At first I attempted using NEI data to merge with CEMS and ran into many issues I believe to be corroborated on page 10 of the Technical Support Document for the 2016 North American Emissions Modelling Platform 7.1, but did not see how to access the matched/adjusted CEMS and NEI data.
Next I tried to match stack parameters from EIA Form 860 data (instead of NEI data) and ran into more issues, some similar and some different (e.g. even though the 860-form instructs a new id for each stack, it appears that some ids of “1-3” or “6-10” could represent multiple stacks with the same parameters. Does this seem plausible?). I found a crosswalk for CEMS to EIA, but need EIA boiler ids that do not match 1-1 with stack ids in the EIA stack parameter data.
Thank you for sharing. Currently the project is trying to use actual hourly emissions (and match them to stack parameters) rather than hourly emissions estimated using annual emissions and heat input, but this could prove useful if that changes.

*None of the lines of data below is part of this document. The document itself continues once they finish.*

Calculated properties

GFN1-xTB (tight binding) predicts that SbB5N6 (R32) (on the lattice of AlB5N6) has a calculated band gap of 0.0 eV. HSE06 hybrid DFT predicts that rhombohedral ordered Sc₀.₅Ga₀.₅N (No. 166) has a calculated band gap of 2.7 eV. LAK gives HfZrN2 (P4/mmm) (+1.6% biaxial strain in the (001) plane) a calculated band gap of 0.0 eV. GW (G₀W₀@PBE) gives h-boron nitride (No. 194) (+1.2% [11̄00] uniaxial strain) a calculated band gap of 5.0 eV. Measurements on unstrained BN (hexagonal, P63/mmc) find a band gap of 6.4 eV (approximate). HSE06@PBE gives a sheet of WS2 a calculated band gap of 2.6 eV. DFT (PBE) predicts that rhombohedral Li₄AgF₅ (No. 166) (+3% equibiaxial strain in (0001), other strain components zero) has a calculated band gap of 2.1 eV. HSE06 hybrid DFT gives rhombohedral La₂ScAlO₆ (No. 148) a calculated band gap of 6.2 eV. DFT-LDA predicts that TlInS2-III (P63/mmc) has a calculated band gap of 0.0 eV. Experiment gives TlInS2 (C2/c) a band gap of 2.2 eV (indirect). r2SCAN meta-GGA predicts that tetragonal Sc₂V₂GeSi (No. 99) (+2% [100] uniaxial strain) has a calculated band gap of 0.0 eV. DFT-LDA predicts that tetragonal BFO (+4.5% (001) biaxial strain) has a calculated band gap of 0.3 eV. PBE0@PBE gives monoclinic Ga₇AlP₃As₅ (No. 8) a calculated band gap of 2.4 eV. DFT (PBEsol) predicts that orthorhombic Ag₂ZnSnTe₄ (No. 40) has a calculated band gap of 0.0 eV. PBE+D3(BJ) gives wurtzite AlN (P63mc) a calculated band gap of 4.5 eV. As measured, AlN (P63mc) has a band gap of 6.2 eV (2H, direct). HSE06@PBE predicts that rhombohedral GaAlAsSb (No. 160) has a calculated band gap of 0.8 eV. PBE0@PBE gives LiNaClBr (R3m) a calculated band gap of 6.4 eV. r2SCAN meta-GGA predicts that hexagonal ordered Pt₂Si₀.₂₅Ge₀.₇₅ (No. 187) (under an applied pressure of 2.5 GPa) has a calculated band gap of 0.0 eV. DFT-LDA gives tetragonal scandium tantalate (No. 115) (under an applied pressure of 1.5 GPa) a calculated band gap of 2.4 eV. PBE0@PBE predicts that beta-silicon nitride (No. 176) has a calculated band gap of 6.5 eV. When Si3N4 (c (cubic), Fd-3m) is measured, the band gap is 4.8 eV. HSE06 hybrid DFT predicts that monoclinic SnSi₂GeO₈ (No. 5) (+2.4% [010] uniaxial strain) has a calculated band gap of 5.3 eV. DFT-LDA predicts that Si3C2Ge (Imm2) (-3% biaxial strain in the (001) plane) has a calculated band gap of 0.0 eV. HSE06@PBE gives tetragonal K₃Ta₂NbO₉ (No. 123) (+2% equibiaxial strain in (110), other strain components zero) a calculated band gap of 3.4 eV. HSE06 hybrid DFT gives monoclinic ordered Zr₀.₅Ti₀.₅O₂ (No. 13) (-1% (010) biaxial strain) a calculated band gap of 4.4 eV. Experiment gives unstrained Zr0.5Ti0.5O2 (alloy, Pbcn) a band gap of 3.65 eV (diffuse reflectance at room temperature). AM05 gives monoclinic Mg₂CdZnO₄ (No. 6) (+1.6% (001) biaxial strain) a calculated band gap of 1.3 eV. HSE06 hybrid DFT predicts that tetragonal ordered Cd₀.₈Zn₀.₂Se (No. 119) has a calculated band gap of 1.6 eV. B3LYP predicts that CdI2-type hafnium diselenide has a calculated band gap of 1.7 eV. In the lab, it shows a band gap of 1.1 eV. HSE06 hybrid DFT predicts that MnSbTe3 (C2/m) has a calculated band gap of 0.0 eV. HSE06@PBE gives tetragonal ordered Ge₀.₂Si₀.₈C (No. 82) (fixed SnSi₄C₅ cell) a calculated band gap of 2.4 eV. HSE06@PBE predicts that orthorhombic Al₃PAs₂ (No. 44) (-0.5% [010] uniaxial strain) has a calculated band gap of 2.1 eV. HSE06 hybrid DFT gives HfGeO4 (P-4m2) a calculated band gap of 2.8 eV. DFT (PBE) gives orthorhombic germanium oxide (No. 56) (+4.5% (001) biaxial strain) a calculated band gap of 2.4 eV. In the lab, unstrained GeO2 (rutile, P42/mnm) shows a band gap of 4.68 eV (10 K, optical absorption). DFT (PBE) predicts that monoclinic TiTa₅Ru₆ (No. 10) (under an applied pressure of 6 GPa) has a calculated band gap of 0.0 eV. PBE0 predicts that monoclinic HfSiN₂O (No. 8) has a calculated band gap of 5.2 eV.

DFT results

crystal & symmetry & system & experiment & functional & remark & result \\
\hline
La$_{6}$BiO$_{6}$(SeO$_{3}$)$_{2}$(OH)Se$_{2}$ & #1 & - & - & DFT-r2SCAN & - & average volume per atom 17.5 Å³/atom \\
AgBiS$_{2}$ & #166 & - & - & DFT-r2SCAN & - & high-frequency dielectric constant 14.65; frequency of the lowest-lying optical mode 61 cm^-1; highest Γ-point phonon frequency including LO–TO splitting 252 cm^-1; frequency ω for in-phase motion of silver and its periodic copies 61 cm^-1 \\
K$_{4}$TiSiS$_{6}$ & #8 & gap: HSE06, wavelength: 589, thickness: 500 & - & r2SCAN with independent particles and HSE06's gap & - & ε$_{∞}$ (IPA) 3.83 \\
MgVN$_{2}$ & #166 & - & - & DFT-r2SCAN & - & bulk elastic modulus 230 GPa \\
Ta2O3Cl4 & C2/m & - & - & r2SCAN+D4 & without LO-TO splitting & highest Γ-point phonon frequency 837 cm^-1 \\
ScTe & #194 & - & - & DFT-r2SCAN & - & smallest principal plasma frequency ħω_p 1.72 eV; total solar absorptance of a smooth, flat surface 50 %; localised surface plasmon Q factor (−ε$_{1}$/ε$_{2}$) for 633 nm light 0.57; reflectivity at 633 nm 42 %; T$_{vis}$ (10 nm film) 70 % \\
Cs$_{3}$Sn$_{2}$Cl$_{7}$ & #139 & - & - & r2SCAN+rVV10 & - & average volume per atom 35.5 Å³/atom \\
CsBrF6 & R-3 & - & - & r2SCAN+rVV10 & - & volumetric mass density 3.99 g/cm3; decomposition energy (negative if stable) -76 meV/atom; cohesion energy 2.59 eV per atom \\
LaTe & #194 & - & LaTe (Fm-3m): formation enthalpy = -279.2 kJ/mol (298 K, Knudsen effusion mass spectrometry) & r2SCAN+rVV10 & - & ΔH$_{f}$ -1.76 eV per atom \\
SnS$_{2}$ & #166 & - & SnS2 (CdI2 type, P-3m1): size of the birefringence = 0.69 (single crystal, at 690 nm); SnS2 (P-3m1): refractive index = 2.16 (along c) & r2SCAN, of the electrons alone, at long wavelengths & - & birefringence 0.465; optical refractive index 2.588 \\
BaSrPt$_{2}$P$_{2}$ & #164 & - & - & r2SCAN+rVV10 & - & ΔH$_{f}$ -1.20 eV per atom \\
K2PdF4 & C2/m & temperature: 300 & - & Boltzmann equation in PET-MAD, on a structure that the potential relaxed and DFT didn't & - & coherence fraction κ$_{C}$/κ$_{L}$ at 300 K (MLIP, BTE) 12 %; 4-phonon scattering normalised by total scattering for heat-transporting modes at 300 K (phonon Boltzmann equation, MLFF) 16 %; κ-weighted median phonon MFP (MLIP, BTE, 300 K) 10.1 nm \\
La$_{3}$Ni$_{2}$Ge$_{2}$P & #166 & - & - & DFT-r2SCAN & the magnetic order is undecided & magnetic moment per atom 0.06 μB/atom \\
Th$_{3}$In & #91 & - & - & DFT-r2SCAN & - & ΔH$_{f}$ -0.13 eV per atom \\
In$_{3}$AsTe$_{2}$I$_{2}$ & #156 & - & - & r2SCAN+rVV10 & - & ΔH$_{f}$ -0.47 eV per atom \\
CaIn$_{2}$Te$_{4}$ & #66 & temperature: 300 & - & Boltzmann equation in PET-MAD, on a structure that the potential relaxed and DFT didn't & - & average κ$_{L}$ at 300 K (MLIP, BTE) 0.54 W/(m·K); lattice thermal conductivity (LTC) along the highest-LTC direction, MLFF-based BTE, 300 K 0.75 W/(m·K); lattice contribution to the thermal conductivity at 300 K, minimized over direction (Boltzmann equation, ML interatomic potential) 0.41 W/(m·K); κ$_{L}$,max/κ$_{L}$,min at 300 K (MLIP, BTE) 1.81; Tr(κ$_{L}$)/3 of the isotope-pure crystal at 300 K from the phonon Boltzmann equation with an ML interatomic potential 0.54 W/(m·K); mean relative phonon linewidth at 300 K (BTE, machine-learning potential) 5.6 % \\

{"formula": "C11H14N2OS", "sg": "P-1", "xc": "r²SCAN+rVV10", "formation enthalpy [eV/atom]": -0.16}
{"formula": "Ac₂ZnTiO₆", "sg": "P4mm", "xc": "r²SCAN", "formation enthalpy [eV/atom]": -3.23}
{"formula": "NbNiGa", "sg": "F-43m", "xc": "r²SCAN", "formation enthalpy [eV/atom]": -0.44}
{"formula": "CaCu₂Si", "sg": "R3m", "xc": "r²SCAN", "formation enthalpy [eV/atom]": -0.29}
{"formula": "Y₃Cu", "sg": "P4/mmm", "xc": "r²SCAN", "formation enthalpy [eV/atom]": -0.06}
{"formula": "VNiGe", "sg": "P2₁/m", "xc": "r²SCAN", "formation enthalpy [eV/atom]": -0.38}
{"formula": "La₆RhZn₅", "sg": "Immm", "xc": "r²SCAN", "formation enthalpy [eV/atom]": -0.40}
{"formula": "Yb2OsB6", "sg": "Pbam", "xc": "r²SCAN", "formation enthalpy [eV/atom]": -0.63}
{"formula": "Cs₂KAcBr₆", "sg": "P2₁/c", "xc": "r²SCAN+rVV10", "formation enthalpy [eV/atom]": -2.15}
{"formula": "RbAgS", "sg": "Cmcm", "xc": "r²SCAN+rVV10", "formation enthalpy [eV/atom]": -0.78}
{"formula": "Ti₃Fe₄P₄", "sg": "Immm", "xc": "r²SCAN", "formation enthalpy [eV/atom]": -0.82}
{"formula": "Cs₂MnCl₄F₂", "sg": "I4/mmm", "xc": "r²SCAN+U+rVV10", "formation enthalpy [eV/atom]": -2.09}
{"formula": "VPd₅Pt₅", "sg": "P1", "xc": "r²SCAN", "formation enthalpy [eV/atom]": -0.18}
{"formula": "Sc₂PtZn", "sg": "P4/mmm", "xc": "r²SCAN", "formation enthalpy [eV/atom]": -0.89}
{"formula": "KNp(AsO₄)₂", "sg": "C2/m", "xc": "r²SCAN+U", "formation enthalpy [eV/atom]": -2.06}
{"formula": "ordered BaRh₂Sb₁.₅As₀.₅", "sg": "P-4m2", "xc": "r²SCAN", "formation enthalpy [eV/atom]": -0.78}
{"formula": "GaV₄N₂S", "sg": "P-6m2", "xc": "r²SCAN", "formation enthalpy [eV/atom]": -0.97}
{"formula": "La₂NiPaS₅", "sg": "Cmc2₁", "xc": "r²SCAN", "formation enthalpy [eV/atom]": -2.01}
{"formula": "Nb₂V₃Al", "sg": "P6₃/mmc", "xc": "r²SCAN", "formation enthalpy [eV/atom]": -0.16}
{"formula": "Na₂U₂O₅F₂", "sg": "I4/mmm", "xc": "r²SCAN+U", "formation enthalpy [eV/atom]": -3.23}
{"formula": "ordered Mg₂IrSn₀.₅Si₀.₅", "sg": "P-6m2", "xc": "r²SCAN", "formation enthalpy [eV/atom]": -0.48}
{"formula": "MoSI", "sg": "F-43m", "xc": "r²SCAN", "formation enthalpy [eV/atom]": -0.73}
{"formula": "Cs₂LiWF₆", "sg": "Pmmn", "xc": "r²SCAN+U", "formation enthalpy [eV/atom]": -2.90}
{"formula": "La5Sn2As", "sg": "I4/mcm", "xc": "r²SCAN", "formation enthalpy [eV/atom]": -0.89}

Currently the project I am working on is trying to use actual hourly emissions (and match them to stack parameters) rather than hourly emissions estimated using annual emissions and heat input. Otherwise, the flat files could be utilized as is, yes.
Could you direct me to the code/documentation for how that crosswalk between NEI and CEMS was done? Is it the Smkinven program? I found this page where it appears that in the case of multiple boilers per stack, the program considers each boiler to have a different stack, rather than multiple boilers emitting through one stack: “NOTE that this option will internally modify the unit IDs by appending ‘_##’ when there are multiple ORIS/Boiler IDs Continuous Emissions Monitoring (CEM) sources under same unit IDs.”
A project lead at the EIA has confirmed that the CEMS unit ID is a boiler ID, not stack ID, and with the poor crosswalk they have, there are many cases of multiple boilers per stack and multiple stacks per boiler. I was planning on following up to better understand if these instances reflect reality or are more likely to be mistakes.
Do you know if the unit ID in the files you shared the same as the boiler ID, or stack ID?